Recently, childcare facilities in vocational colleges all across Ireland have had to close due to cutbacks in funding. Despite widespread protests against the shut-downs the Department of Children has stated categorically that they will not provide bailout funds to keep the crèches open. In an article in the Irish Times (Monday, June 25) a Department spokesperson said that ‘creches were being run too expensively, and if they reduced their costs there was no reason why they should not be able to continue operating.’
However, most people don’t realise how much goes into running a crèche, which may partly explain why some people feel that crèche fees in general are too high.
For example, staffing ratios are strictly set by the HSE at a maximum of 8 children aged 3-6 per adult, 6 children per adult for 1-3 year-olds, and for children under a year old the ratio drops to 3:1. With salaries being the single highest expense for most crèches these ratios represent serious expenditure.
Similarly, space regulations are strictly set, with a minimum requirement of 2.3 square metres per child for the older children, and as much as 3.5 square metres for toddlers under 2. Especially for crèches in Dublin and other Dublin childcare facilities, the square footage requirements can be a huge expense.
Toys and equipment can also eat up a big part of a crèche’s operations budget, with many facilities spending upwards of €10,000 for everything from puzzles and games to sandboxes, paints, furniture, mats, slides and swings, etc, all of which also need to be regularly maintained and/or replaced (the wear-and-tear from 30 energetic kids each day is much higher than most equipment is used to).
These costs remain more or less constant for childcare facilities despite reduced fee income. More importantly, these expenses are for typical crèches in Dublin and throughout Ireland, whereas those which strive to provide true excellence in childcare spend even more money on facilities, maintenance, toys and equipment and, especially staffing – providing higher than minimum ratios of adults to children and putting serious time and money into training of staff.
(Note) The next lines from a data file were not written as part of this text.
First-principles data

LAK on r²SCAN geometries gives an O atom (bonded to 2 Ga and 1 Zn; 2.67 Å from the defect) at an O vacancy holding one H (charge -1; as H on metal; the missing O was bonded to 1 Ga and 2 Zn; nearest metals Ga at 1.6 Å, Zn at 2.4 Å, Zn at 2.8 Å, Zn at 3.3 Å and Ga at 3.3 Å) in amorphous InGaZnO4 of low density (5.53 g/cm³) (remark: such values missed their lab check; a learned potential made the glass; metals trap two of the electrons, and in HSE06 such forms are almost never as stable as charge +1) a quadrupole coupling C_Q of ¹⁷O of 4.55 MHz.

r²SCAN+rVV10 gives the reaction Si* + F* + H2O(g) → Si(OH)* + HF(g) at a top Si atom (originally bonded to 3 O and 1 F) on α-cristobalite SiO2(101) with an F coverage of 4.9 nm⁻² (1.63 nm² supercell) (remark: not checked against measurements) a reaction energy of the ligand's uptake of 0.36 eV.

r²SCAN gives S on Si's site next to interstitial H in diamond cubic Si (Fd-3m) (charge +1) (remark: such values missed their lab check; one k-point can split like atoms by about 0.3 eV; the frozen core may make Si's shifts 10 to 20% too large) an initial-state Si 2p binding-energy shift from the perfect crystal (one atom 5.9 Å from the defect's centre) of 0.32 eV.

transition-state theory on RPBE//r²SCAN+rVV10 predicts that the reaction ZnEt* → Zn* + Et* (further dissociation; following ZnEt2 → ZnEt* + Et*; the grafted Zn is bonded to three Ru of the surface) on bare Ru(0001) surface (1.01 nm² supercell) (remark: not checked against measurements) has a log10 of the rate constant of crossing the barrier in s⁻¹ (100 °C) of 2.1, a log10 of the rate constant of crossing the barrier in s⁻¹ (200 °C) of 4.2, a log10 of the rate constant of crossing the barrier in s⁻¹ (300 °C) of 5.6 and a log10 of the rate constant of crossing the barrier in s⁻¹ (400 °C) of 6.6.

LDA gives HfO2 in the tetragonal P42/nmc phase (ε_xx = ε_yy = +1% referred to the polar phase's (101) plane, this phase's own lowest-energy orientation) (remark: not checked against measurements) a mean optical permittivity of 5.21.

RPBE//rev-vdW-DF2 predicts that the elementary step MoO2Cl2* → MoOCl2* + O* on O-covered Mo(110) with 6.2 preadsorbed O atoms per nm² (supercell area of 1.12 nm²) (remark: the layer rearranges into a higher form than its reference, and a lower one may exist) has an energy of the transition state relative to the gas-phase reactant of -1.13 eV and an energy of the transition state less that on the clean surface, both relative to the gas of 1.68 eV.

r²SCAN+rVV10 gives the reaction O-H* + Mo(NtBu)2(NMe2)2 → O-Mo(NtBu)2(NMe2)* + HNMe2 (Mo(NtBu)2(NMe2)2 = bis(tert-butylimido)bis(dimethylamido)molybdenum) at a full inhibitor layer of bis(dimethylamino)dimethylsilane (bound by SiMe2(NMe2)2 + H* → SiC4H12N* + C2H7N; 1.8 per nm²), less one molecule per cell, on a-Al2O3 slab with 7.2 surface OH per nm² (surface cell area 1.11 nm²) (remark: one patch of a glass that a learned potential made; the slab has a lower form) a reacting H-N distance at the transition state of 1.30 Å, a reacting Mo-O distance at the transition state of 2.24 Å, a reacting O-H distance at the transition state of 1.18 Å and a reacting Mo-N distance at the transition state of 2.17 Å.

Although faced with falling attendance numbers and diminished income, childcare facilities that have built their reputations on providing superior quality cannot simply cut back on the very aspects of their service that have made them successful in the first place. Instead, ironically, they may actually have to invest more in advertising and marketing to emphasise the levels of quality they provide and attempt to capture a growing portion of a diminishing market. It’s a storm that some crèches – such as those in some Irish VECs – may not be able to weather, but perhaps those that survive will emerge stronger and even more focused on quality service delivery than before.